Above: Early illustration of event; please click to enlarge
Windsor Castle, Berkshire, UK - UFO or Meteor? 1783
This illustration depicts a sighting that occurred at 9.45pm on the evening of August 18, 1783 when four witnesses on the terrace of Windsor Castle observed a luminous object in the skies of the Home Counties of England. The illustration has been done following the indications of Thomas Sandby, a founder of the Royal Academy, and his brother Paul, both of whom witnessed the event.
The sighting was recorded the following year in the Philosophical Transactions of the Royal Society, who relates what witnesses observed:
"An oblong cloud moving more or less parallel to the horizon. Under this cloud could be seen a luminous object which soon became spherical, brilliantly lit, which came to a halt; this strange sphere seemed at first to be pale blue in colour but then its luminosity increased and soon it set off again towards the East.
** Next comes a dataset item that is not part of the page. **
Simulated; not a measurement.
{"formula": "Th4CmO10", "space_group": "I4/mmm", "property": "electric field gradients and quadrupole couplings", "method": {"name": "r²SCAN", "program": "dft", "known_error": "In our tests on 74 crystals, none a known magnet or with a U, 83 quadrupole couplings lay typically 10% from the measured ones, but small ones can be far off, and in four salts with nearly degenerate d orbitals Fe's Mössbauer splittings were mostly 1.6 to 3 times too large."}, "notes": ["The gradients are for atoms at rest. Vzz is the tensor's principal value of largest size. A coupling is the size of eQVzz/h, for the isotope's tabulated quadrupole moment Q (Stone, IAEA, INDC(NDS)-0833, 2021). A site's number counts its element's sites in the structure's order.", "Spin–orbit coupling is left out, which can move the gradients at and beside Th and Cm. In our tests it moved some heavy elements' by next to nothing, and Bi's in Bi₂Se₃ by over half.", "We haven't compared a gradient at Th1 and Th2 with measurement, so the known error doesn't cover it.", "The gradients are those of the magnetic state, whose order, uneven filling of the orbitals or slight distortion can give a site a gradient or an asymmetry that the structure's symmetry forbids. Where it makes a site's atoms differ, the largest is given. An NQR line leaves out the hyperfine field of that order, which would split it.", "The remaining notes are on the crystal's structure and ground state.", "Nearly all the compounds of Cm from which the hull is built are copies of like elements' compounds, so a missing competing phase is likelier than usual.", "A partly filled 5f shell has several states in r²SCAN, and a calculation can end in one that is up to 0.1 eV per atom above the lowest, with another gap and another ranking of the magnetic orders.", "The ground state's moments on curium are the spins alone, without the orbital moments that spin–orbit coupling brings. The real moments on curium, and their order, may be quite different, or they may vanish.", "r²SCAN puts the filled 5f levels of curium too high and the empty ones too low, so the real gap may be much wider than r²SCAN's, as it was by 1.5 to 2 eV in our tests of three dioxides.", "r²SCAN can choose the wrong magnetic order, or give one to a crystal that really has none."], "caution": "Some of these results are doubtful; see the notes after them.", "values": {"sites": {"Th1": {"Vzz_1e21_V_per_m2": -2.53, "asymmetry": 0.0, "isotope": "229Th", "quadrupole_coupling_size_MHz": 191, "highest_NQR_line_MHz": 57.2}, "Th2": {"Vzz_1e21_V_per_m2": -5.44, "asymmetry": 0.0, "isotope": "229Th", "quadrupole_coupling_size_MHz": 409, "highest_NQR_line_MHz": 123}, "Cm": {"Vzz_1e21_V_per_m2": null}, "O1": {"Vzz_1e21_V_per_m2": 0.186, "asymmetry": 0.0, "Vzz_axis": "along c", "isotope": "17O", "quadrupole_coupling_size_MHz": 0.115, "highest_NQR_line_MHz": 0.034}, "O2": {"Vzz_1e21_V_per_m2": -2.75, "asymmetry": 0.96, "Vzz_axis": "at right angles to c", "isotope": "17O", "quadrupole_coupling_size_MHz": 1.7, "highest_NQR_line_MHz": 0.452}, "O3": {"Vzz_1e21_V_per_m2": 0.173, "asymmetry": 0.73, "Vzz_axis": "along c", "isotope": "17O", "quadrupole_coupling_size_MHz": 0.107, "highest_NQR_line_MHz": 0.03}}}, "structure": {"cell": {"a": 3.938, "c": 27.794}, "sites": [["Th", "4e", 0, 0, 0.1994], ["Th", "4e", 0, 0, 0.4019], ["Cm", "2a", 0, 0, 0], ["O", "4d", 0, 0.5, 0.25], ["O", "8g", 0, 0.5, 0.0483], ["O", "8g", 0, 0.5, 0.1489]], "relaxed_in": "r²SCAN", "starting_structure": "a guess, made by putting other elements into another crystal's structure, with its cell estimated from like compounds, by learned potentials and a fit to DFT's volumes"}, "ground_state": {"method": "r²SCAN", "program": "dft", "energy_above_hull_meV_per_atom": 12, "magnetic_order": "antiferromagnetic"}, "notes_on_the_results": {"notes": ["In 10²¹ V/m², Vzz comes out as +13.9 (asymmetry 0.00) at Cm. That isn't given as a value, since the f shell may be partly filled, and this calculation can't be relied on for which of its orbitals are filled.", "By Löwdin's projections, O1's p orbital along the axis of Vzz holds 1.63 electrons, and the two across it 1.63 each on average; O2's p orbital along the axis of Vzz holds 1.65 electrons, and the two across it 1.60 each on average; O3's p orbital along the axis of Vzz holds 1.63 electrons, and the two across it 1.63 each on average. These counts move charge from anions to cations, so they compare only between sites with like neighbours, and to about 0.03 electron. In our tests an imbalance of under 0.2 electron followed the gradient poorly.", "Where the asymmetry is near 1, Vzz's sign and axis say little."]}, "run_times": {"this_property": ["r²SCAN single point with electric field gradients (30 atoms, 200 k-points, spin-polarised): 40 s on 16 vCPUs (AMD EPYC).", "r²SCAN single point (30 atoms, 200 k-points, spin-polarised): 2.9 min on 16 vCPUs (Intel Xeon).", "Together these used 57 vCPU-minutes."]}}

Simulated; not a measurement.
{"material": "amorphous Ta₈₀Ge₂₀ oxide", "nominal_atomic_percent": {"Ge": 5.88, "O": 70.59, "Ta": 23.53}, "how_its_cells_were_made": "The learned potential PET-MAD-S 1.6 cooled 6 melts of about 102 atoms (starting temperature 3800 to 4400 K) at 84 to 97 K/ps, with its pressure corrected to DFT's, to 45% of their starting temperature, and then to 300 K in a few ps. VASP, in r²SCAN+rVV10 without spin, then relaxed each glass's atoms and volume at 0 K. Springs kept the hot anions from pairing. So fast a quench leaves more disorder than a real glass has, and the composition may really crystallise or unmix.", "cell": "Number 4 of 6. One cell's values scatter about the glass's.", "atoms_in_the_cell": {"Ge": 6, "O": 72, "Ta": 24}, "structure": {"method": "A learned potential's quench, last relaxed in r²SCAN+rVV10 by our DFT code.", "cubic_cell_side_angstrom": 11.101, "positions_angstrom": {"Ge": [[1.28, 0.65, 3.4], [5.06, 0.39, 4.36], [8.93, 3.86, 1.47], [10.77, 5.53, 5.05], [5.58, 9.01, 9.32], [0.82, 3.32, 0.38]], "O": [[3.88, 6.43, 0.21], [9.27, 7.12, 10.54], [5.44, 1.89, 3.31], [10.6, 3.5, 1.62], [7.63, 10.29, 10.61], [7.09, 2.19, 7.46], [3.4, 7.92, 6.35], [1.32, 10.15, 4.18], [9.83, 9.35, 0.14], [4.62, 10.3, 3.14], [0.83, 1.73, 10.73], [8.98, 3.78, 8.44], [0.41, 1.81, 4.35], [9.2, 10.7, 6.35], [4.77, 3.65, 1.19], [2.92, 5.64, 8.36], [7.81, 8.48, 6.23], [4.86, 10.17, 10.39], [2.58, 2.92, 5.89], [6.74, 2.0, 10.15], [2.95, 1.23, 3.6], [2.14, 4.17, 10.55], [3.92, 10.52, 5.5], [0.98, 9.66, 10.39], [8.19, 6.25, 8.29], [8.16, 2.2, 4.87], [1.37, 5.29, 4.95], [2.16, 6.09, 2.24], [6.0, 6.58, 6.94], [0.68, 8.26, 1.75], [4.98, 3.94, 7.29], [10.15, 1.81, 7.01], [3.55, 4.1, 3.66], [3.27, 8.95, 1.23], [9.83, 6.54, 6.09], [8.36, 4.43, 3.05], [6.1, 8.69, 1.22], [1.83, 7.85, 4.44], [1.17, 0.73, 6.76], [0.69, 9.34, 6.64], [8.36, 4.65, 0.02], [5.97, 4.05, 4.58], [4.44, 1.59, 8.58], [1.98, 2.94, 1.71], [8.24, 7.64, 1.9], [7.28, 6.51, 4.45], [3.83, 5.47, 5.73], [10.43, 0.31, 9.21], [5.81, 10.08, 7.89], [3.92, 0.89, 1.05], [4.39, 7.82, 8.85], [1.36, 7.03, 10.41], [6.93, 8.97, 3.73], [10.23, 9.02, 8.43], [4.83, 1.59, 5.86], [6.39, 5.89, 1.47], [10.34, 3.86, 5.59], [5.78, 4.53, 9.7], [0.94, 3.74, 7.77], [7.91, 4.62, 6.17], [6.65, 11.08, 5.06], [2.96, 10.2, 7.69], [10.59, 6.62, 3.63], [10.87, 6.27, 8.75], [6.46, 0.19, 1.59], [9.7, 9.39, 3.94], [7.72, 2.5, 1.69], [6.84, 7.94, 9.89], [9.43, 0.89, 0.6], [4.6, 6.89, 3.41], [0.69, 0.16, 1.84], [10.87, 4.37, 10.31]], "Ta": [[2.31, 9.38, 5.8], [10.67, 10.82, 7.47], [2.33, 7.4, 0.89], [4.34, 3.54, 5.54], [3.01, 5.93, 3.97], [3.66, 2.34, 2.14], [1.29, 5.02, 9.05], [7.57, 0.88, 0.31], [4.82, 10.16, 1.25], [0.16, 8.36, 3.5], [6.56, 7.3, 2.97], [5.83, 2.85, 8.67], [4.42, 0.1, 7.34], [4.22, 6.63, 7.39], [0.76, 2.5, 6.14], [9.26, 5.31, 9.53], [10.85, 8.22, 9.92], [11.09, 0.1, 11.1], [8.01, 8.49, 0.24], [5.23, 5.17, 0.29], [8.08, 9.81, 5.01], [7.16, 3.03, 3.61], [8.67, 3.0, 6.7], [7.89, 6.52, 6.41]]}}, "density": {"method": "The volume that VASP's r²SCAN+rVV10 gave after the learned potential's quench.", "known_error": "It was 4% from the measured density (root mean square) in 45 oxide glasses and dense films.", "g_per_cm3": 7.2}, "thermal_conductivity": {"method": "Calculated by the harmonic theory of Allen and Feldman, in r²SCAN+rVV10 without spin, by our plane-wave PAW DFT code. That relaxed the cell's atoms again at its volume, to 0.003 eV/Å, and found its force constants by perturbation theory, at 500 eV and Γ. They were interpolated to 4×4×4 wavevectors, with the long-ranged forces of the Born charges. A mode's diffusivity sums its couplings to the others by the heat flux, and we gave that sum's delta function a Gaussian's standard deviation of 1.1 meV, which is four spacings of the lower half of the modes. The modes have Bose–Einstein statistics, and the structure is frozen at every temperature. Anharmonicity, the long free paths of sound waves, any electrons' heat and a film's interfaces are left out.", "known_error": "It usually reads low, and it failed its check on films. For about 55 bulk oxide glasses at room temperature, it gave a median 0.8 of the measured value, and 0.65 to 1.1 for eight in ten. About a quarter of those were measured as diffusivities, which we multiplied by our own heat capacities. For 19 oxide and nitride films the median was 0.8 too, but that range was 0.5 to 1.6, and it predicted the changes between one laboratory's films no better than assuming none. In–Zn and In–Ga–Zn oxides read 0.45 to 0.75, and no oxide of Hf or Zr could be checked. Other temperatures are nearly unchecked, and the cold values can be much lower still, as Si₃N₄'s was at 100 K.", "at_300_k_w_per_m_k": 0.682, "along_x_y_and_z_at_300_k_w_per_m_k": [0.674, 0.699, 0.673], "by_temperature_w_per_m_k": {"100 K": 0.376, "150 K": 0.495, "200 K": 0.578, "250 K": 0.637, "300 K": 0.682, "400 K": 0.741, "500 K": 0.776, "600 K": 0.798}}, "dielectric_response": {"method": "Perturbation theory in r²SCAN+rVV10 by our DFT code, on a shifted 2×2×2 mesh, with the ions' part from the harmonic modes at Γ. One soft mode can dominate that part in a cell.", "known_error": "These weren't themselves checked against measurements. In 356 oxide cells both constants were a median 2% above those of a method in VASP, whose static constant erred by about 25% against measured oxides. That one was 1.6 to 1.8 times too high for five of nine films with much La or Zr, and only 0.4 to 0.6 of the four highest measured constants, those of Nb₂O₅, SrTa₂O₆, LaLuO₃ and a bismuth borate.", "electronic_dielectric_constant": 4.22, "static_dielectric_constant": 17.1, "mean_born_charges_e": {"Ge": 4.07, "O": -2.41, "Ta": 6.23}}, "run_times": ["r²SCAN+rVV10 relaxation, perturbation theory with a field and Allen–Feldman sums in our DFT code (102 atoms): 583 s on 16 vCPUs (AMD EPYC)."]}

Then the object changed direction and moved parallel to the horizon before disappearing to the South-East; the light it gave out was prodigious; it lit us everything on the ground."
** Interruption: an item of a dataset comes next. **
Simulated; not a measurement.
{"formula": "C6H8N4S", "space_group": "C2/c", "property": "relaxed structure and formation energy", "method": {"name": "r²SCAN+rVV10", "program": "dft", "known_error": "On molecular and organic crystals with hydrogen in our tests, none with a Hubbard U, it put 14 formation energies 0.1 eV per atom below their measured enthalpies, and made volumes 5% too small, on average. Its competing phases and elements may have used any of our builds. Put on one zero, their energies agreed within 0.13 meV per atom in nine of ten, but about one magnetic run in fifty ended in another state."}, "notes": ["The hull is built from a list of measured and predicted phases of these elements, in the same method. Most of those were relaxed by a learned potential and then loosely by DFT, which in a few left the potential's cell as it was.", "The formation energy leaves out zero-point energy, which matters with so much hydrogen, and in our tests those of compounds rich in N–H bonds lay 0.06 to 0.19 eV per atom below their measured enthalpies.", "The cohesive energy is relative to free atoms, and not to free molecules.", "An organic compound can lie far above the hull and still keep, since its bonds change only over high barriers.", "The groups are judged by their atoms' distances, and leave out bonds to metals.", "A label such as C1 counts that element's sites, in the structure's order.", "The formation energy is relative to graphite, H₂ molecules, N₂ molecules and orthorhombic S₈.", "Our list of phases has no other structure of this formula, so none was compared.", "In a crystal of molecules, the gap in r²SCAN+rVV10 was typically 35 to 45% narrower than by G₀W₀ in our tests."], "values": {"formation_energy_eV_per_atom": -0.034, "energy_above_hull_meV_per_atom": 194, "cohesive_energy_eV_per_atom": 4.62, "band_gap_eV": 3.07, "gap_is_direct": false, "least_direct_gap_eV": 3.1, "density_g_per_cm3": 1.57, "volume_Å3_per_atom": 9.33, "magnetic_order": "none", "covalent_groups_of_non_metals_per_formula_unit": {"C6H8N4S": 1}, "dimensions_of_bonding": 0, "is_polar": false, "nearest_neighbours_Å": {"H–N": 1.02, "C–H": 1.08, "C–N": 1.33, "C–S": 1.69}, "neighbours": {"C1": "1 H at 1.09 Å, 1 N at 1.34 Å and 1 C at 1.38 Å (N–C–C 124°)", "C2, C5 and C6": "1 H at 1.08 Å and 2 C at 1.38 to 1.40 Å (C–C–C 118 to 119°)", "C3": "2 N at 1.33 and 1.39 Å and 1 C at 1.40 Å", "C4": "2 N at 1.34 and 1.36 Å (118° apart) and 1 S at 1.69 Å", "H1": "1 N at 1.02 Å, facing 1 N at 2.73 Å (N–H···N 128°)", "H2, H3, H6 and H8": "1 C at 1.08 to 1.09 Å", "H4 and H5": "1 N at 1.03 Å, facing 1 N at 1.89 to 1.97 Å (N–H···N 130 to 168°)", "H7": "1 N at 1.02 Å, facing 1 S at 2.91 Å (N–H···S 141°)", "N1": "2 C at 1.33 and 1.34 Å (118° apart)", "N2": "1 H at 1.03 Å, 1 C at 1.34 Å and 1 N at 1.40 Å (C–N–N 123°)", "N3": "2 H at 1.02 Å (106° apart) and 1 N at 1.40 Å", "N4": "1 H at 1.03 Å and 2 C at 1.36 and 1.39 Å (C–N–C 130°)", "S": "1 C at 1.69 Å"}, "lowest_mixture_of_other_formulas": [{"formula": "C3H6N6", "space_group": "P2_1/c", "share_of_atoms": 0.351, "formation_energy_eV_per_atom": -0.23}, {"formula": "(NH4)2S", "space_group": "Fm-3m", "share_of_atoms": 0.338, "formation_energy_eV_per_atom": -0.377, "structure_is_from": "OQMD"}, {"formula": "C", "share_of_atoms": 0.246}, {"formula": "(NH4)2S5", "space_group": "P2_1/c", "share_of_atoms": 0.066, "formation_energy_eV_per_atom": -0.3, "structure_is_from": "the Materials Project"}], "energy_above_that_mixture_meV_per_atom": 194}, "measured": ["Measured at an unlisted temperature: a = 15.585 Å, b = 10.159 Å, c = 11.162 Å and β = 121.12° (Acta Crystallographica E, 2005; COD 2206223). The relaxed volume is 6.2% smaller. In the measured cell, the relaxed fractional coordinates put every atom but H within 0.09 Å of its measured place, and every H within 0.29 Å. A measured place of H is often rough, above all where it was found with X-rays, which hardly see H and put it too near the atom that it is bonded to.", "Measured: volume 9.95 Å³/atom (293 K, diffraction)."], "structure": {"cell": {"a": 15.159, "b": 10.052, "c": 11.026, "beta": 122.38}, "sites": [["C", "8f", 0.0952, 0.1331, 0.0145], ["C", "8f", 0.1118, 0.0158, 0.9644], ["C", "8f", 0.1235, 0.2599, 0.866], ["C", "8f", 0.1268, 0.4922, 0.3618], ["C", "8f", 0.1379, 0.0237, 0.8611], ["C", "8f", 0.1444, 0.1467, 0.8111], ["H", "8f", 0.0469, 0.3154, 0.4708], ["H", "8f", 0.0768, 0.1325, 0.0971], ["H", "8f", 0.107, 0.0788, 0.507], ["H", "8f", 0.1095, 0.4334, 0.0204], ["H", "8f", 0.1353, 0.3819, 0.7254], ["H", "8f", 0.1543, 0.0663, 0.3226], ["H", "8f", 0.1719, 0.3017, 0.5325], ["H", "8f", 0.1688, 0.1569, 0.7354], ["N", "8f", 0.0999, 0.2533, 0.9663], ["N", "8f", 0.1144, 0.4819, 0.4725], ["N", "8f", 0.1179, 0.3598, 0.5363], ["N", "8f", 0.1289, 0.3834, 0.8139], ["S", "8f", 0.1441, 0.3592, 0.2826]], "relaxed_in": "r²SCAN+rVV10", "before_relaxation": {"source": "a measured one from the Crystallography Open Database", "space_group": "C2/c", "cell": {"a": 15.585, "b": 10.159, "c": 11.162, "beta": 121.12}, "sites": [["C", "8f", 0.0971, 0.136, 0.0092], ["C", "8f", 0.1135, 0.0215, 0.9599], ["C", "8f", 0.124, 0.2617, 0.8623], ["C", "8f", 0.1274, 0.4923, 0.3583], ["C", "8f", 0.1379, 0.0291, 0.8573], ["C", "8f", 0.144, 0.1503, 0.8075], ["H", "8f", 0.0543, 0.328, 0.468], ["H", "8f", 0.0821, 0.1307, 0.0797], ["H", "8f", 0.1084, 0.0596, 0.4944], ["H", "8f", 0.1114, 0.454, 0.005], ["H", "8f", 0.134, 0.3825, 0.7373], ["H", "8f", 0.15, 0.0471, 0.3223], ["H", "8f", 0.157, 0.32, 0.529], ["H", "8f", 0.161, 0.1579, 0.7392], ["N", "8f", 0.1014, 0.2557, 0.9618], ["N", "8f", 0.1163, 0.4823, 0.4682], ["N", "8f", 0.117, 0.3604, 0.5292], ["N", "8f", 0.1291, 0.3846, 0.8106], ["S", "8f", 0.1428, 0.3608, 0.2785]]}}, "notes_on_the_results": {"notes": ["DFT reaches this structure both by itself and after a learned potential has taken the relaxation's first steps. No distortion of lower symmetry was looked for, except any that an order of spins or orbitals brings, so the crystal may be unstable against one.", "Its volume ends 6% smaller than in the measured structure from which it began. The calculation leaves out thermal and zero-point expansion.", "The strongest bonds, judged by their lengths, form separate C₆H₈N₄S groups, and the shortest contact between those is H–N at 1.97 Å. Between atoms other than H it is N–N at 2.98 Å.", "No moments survive from a start with parallel spins.", "The band gap is indirect, from a point near k = (0, 0.57, 0) to a point near k = (0.57, 0, −0.53). The least direct gap lies at a point near k = (0.67, 0, −0.67). Here k is in the reciprocal axes of the conventional cell."]}, "run_times": {"relaxation_and_ground_state": ["The learned potential PET-MAD, first guess at the structure, which DFT may not use (76 atoms): 25 s on 4 vCPUs (Intel Xeon).", "r²SCAN+rVV10 single point, 2 runs (76 atoms, 16 k-points, spin-polarised): 62 to 89 s each on 4 vCPUs (Intel Xeon).", "r²SCAN+rVV10 relaxation, 3 runs (76 atoms): from 3 s (16 k-points, 2 steps) to 7 s (16 k-points, 13 steps) on one H100 GPU, summing to 14 s.", "r²SCAN+rVV10 relaxation, 2 runs (76 atoms, 12 k-points): 43 s (7 steps) and 47 s (11 steps) on 4 vCPUs.", "r²SCAN+rVV10 single point with band energies, 2 runs (76 atoms, 16 k-points): 3 s (bands at 34 k-points) and 3 s (bands at 46 k-points) on one H100 GPU.", "Together these used 18 vCPU-minutes and 20 s of an H100."]}}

However, through by a person who took part in a discussion on this case, I received scans of a text obviously of that time, unfortunately without sources, but which tells two very different stories.
The first is a testimony on what appears being the same event, testimony which seems of the far-fetched kind, with evocation of "sulphur mysts", and the phenomenon is described as initially motionless then moving, no duration being indicated.
The second seems to be from the same unknown source, but this time the testimony seems much more precise, and leaves practically no place for doubt; it was indeed a meteor.
The question is, which account do you believe?